Amaze yourself!

How do you rate as a 1930s husband or wife? Try both. Which do you best match?

Interestingly, a number of feminist bloggers seem to be good 1930s husbands. Evidence of role reversal? Or maybe 1930s husbands weren’t so bad after all. I mean, look at my score. Take the test.


As a 1930s husband, I am

Hat-tip: The Hand Mirror

Update: More on the development of the 1939 Marital Rating Scale at Boing Boing.



8 Responses to “Amaze yourself!”

  1. Andrew is getting fit Says:


    As a 1930s husband, I am
    Very Superior

    Or else I’m very whipped. God knows.

  2. Sconehead Says:

    Looks interesting.

    I’ll do it once I’ve finished cooking dinner and washing the dishes, and let you know how I get on.

  3. Sconehead Says:

    I scored 83 making me ‘Very Superior’ as a 1930s husband. (Stop laughing).

    I also tried to answer as truthfully as I could, so I’m wondering about the reliability (is that the right soc. sci. term?) of this test. Given my recent divorce, such a result is quite poignant.

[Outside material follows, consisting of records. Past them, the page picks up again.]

DFT results

Task: estimate the HSE12s result for ordered Sn0.5Ge0.25Si0.25 (space group #156) (+0.75% biaxial strain in the (11-20) plane).
Answer: density of states within about 0.2 eV of the Fermi level 0.148 states/eV per atom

DFT results

Crystal & Case & Theory & Remark & 200 K lattice thermal conductivity [W/mK] & 400 K lattice thermal conductivity [W/mK] & 600 K lattice thermal conductivity [W/mK] \\
\hline
beta-SiC & silicon-site iridium, q = +1, defect density 1×10²⁰ cm⁻³, without phonon-carrier scattering & HSE06 (partly with r2SCAN force constants) + T-matrix and Boltzmann transport & the same calculation in r2SCAN missed its lab check on dopants that give free carriers; the defect's scattering is probably a little low; from a small supercell, whose images affect the defect strongly & 211 & 152 & 116 \\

formula & case & theory & remark & final-state (screening) part of the O 1s shift (relative to the substrate's own line) [eV] \\
\hline
hydroxylated wurtzite ZnO(0001), with 5.6 bridging OH per nm² & surface O atom (bonded to 3 Zn, and to Zn of the adsorbate; 0.1 Å below the adsorbate-free surface's top heavy atom) beside the adsorbed product of the step O-ZnEt* + O3 → O-Zn(OOOEt)* (earlier: ZnEt2 binds at O-H and loses Et as C2H6), coverage 0.92 per nm² & r2SCAN ΔSCF on r2SCAN+rVV10 geometries & its lab check passed, but had no case like this; the slab has an unscreened polarization field; the product may have lower forms & -0.03 \\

    I was surprised at the result, especially after p3 which I thought would have done me in as a husband. Nice one.

  4. jafapete Says:

    Scone, I did wonder about posting a few thoughts on construct validity. Then I thought I could let people do the test and such things would make more sense. The underlying construct does not appear to be based on sound theory, but rather reflects contemporary views about an ‘ideal marriage’.

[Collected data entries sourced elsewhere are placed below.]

[r2SCAN] ordered Cd₀.₂Zn₀.₈Se₀.₈Te₀.₂ in #160, -1.6% (112̄0) biaxial strain: out-of-plane strain normal to (112̄0) = 1.333 %
[PET-OMat-S (machine-learned potential)] CoInSi in P21/m, +3% biaxial strain in the (010) plane, other dimensions held (remark: without LO-TO splitting): top zone-centre optical mode = 361 1/cm
[HSE06] Rb2MgSiSe4 in I-42m: calculated minimum direct band gap = 3.808 eV
[PBEsol] Ti₂GaN in #166, P = 20 GPa (remark: without LO-TO splitting): top zone-centre optical mode = 685 1/cm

First-principles data

r2SCAN0 run on dolerophanite (copper oxysulfate) finished: calculated direct band gap = 5.15 eV
r2SCAN+rVV10 run on skutterudite LaRu₄P₁₂ finished: unit cell dimension a = 8.068 Å; vs lab value: a = 8.056 Å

    The point is, what does “superiority” mean when we’re talking about a 1930s husband? I thought I knew, and expected to get a very low score, being a bit of a “new age male”. But as I filled out the survey it occurred to me that some of the dimensions of a superior 1930s husband might be shared with a model twenty-first century husband. It couldn’t have been my swearing and raging at other drivers could it?

  5. Julie Says:

    Thanks for the hat tip, glad you enjoyed the test 🙂

    [Thanks Julie, it’s an interesting way to generate some thinking about how much things have changed in marriage (or not).]

  6. peterquixote Says:

    it assumes a person has a wife and children
    [Good point, namesake. I felt bad about the fact that single never-marrieds (common law or otherwise) are excluded.]

  7. Peter Says:

    I can’t believe that you only got 53. Myself, I scored 83 ‘Very Superior’. I think that “Andrew is getting fit” is whipped — there can be no other explanation.

  8. Julie Says:

    To pick up on pq’s point, I would have answered quite a bit of the wife test differently before I had a child, and I think I would have scored even lower. And possibly will do again once I go back to work and my partner takes over as primary caregiver.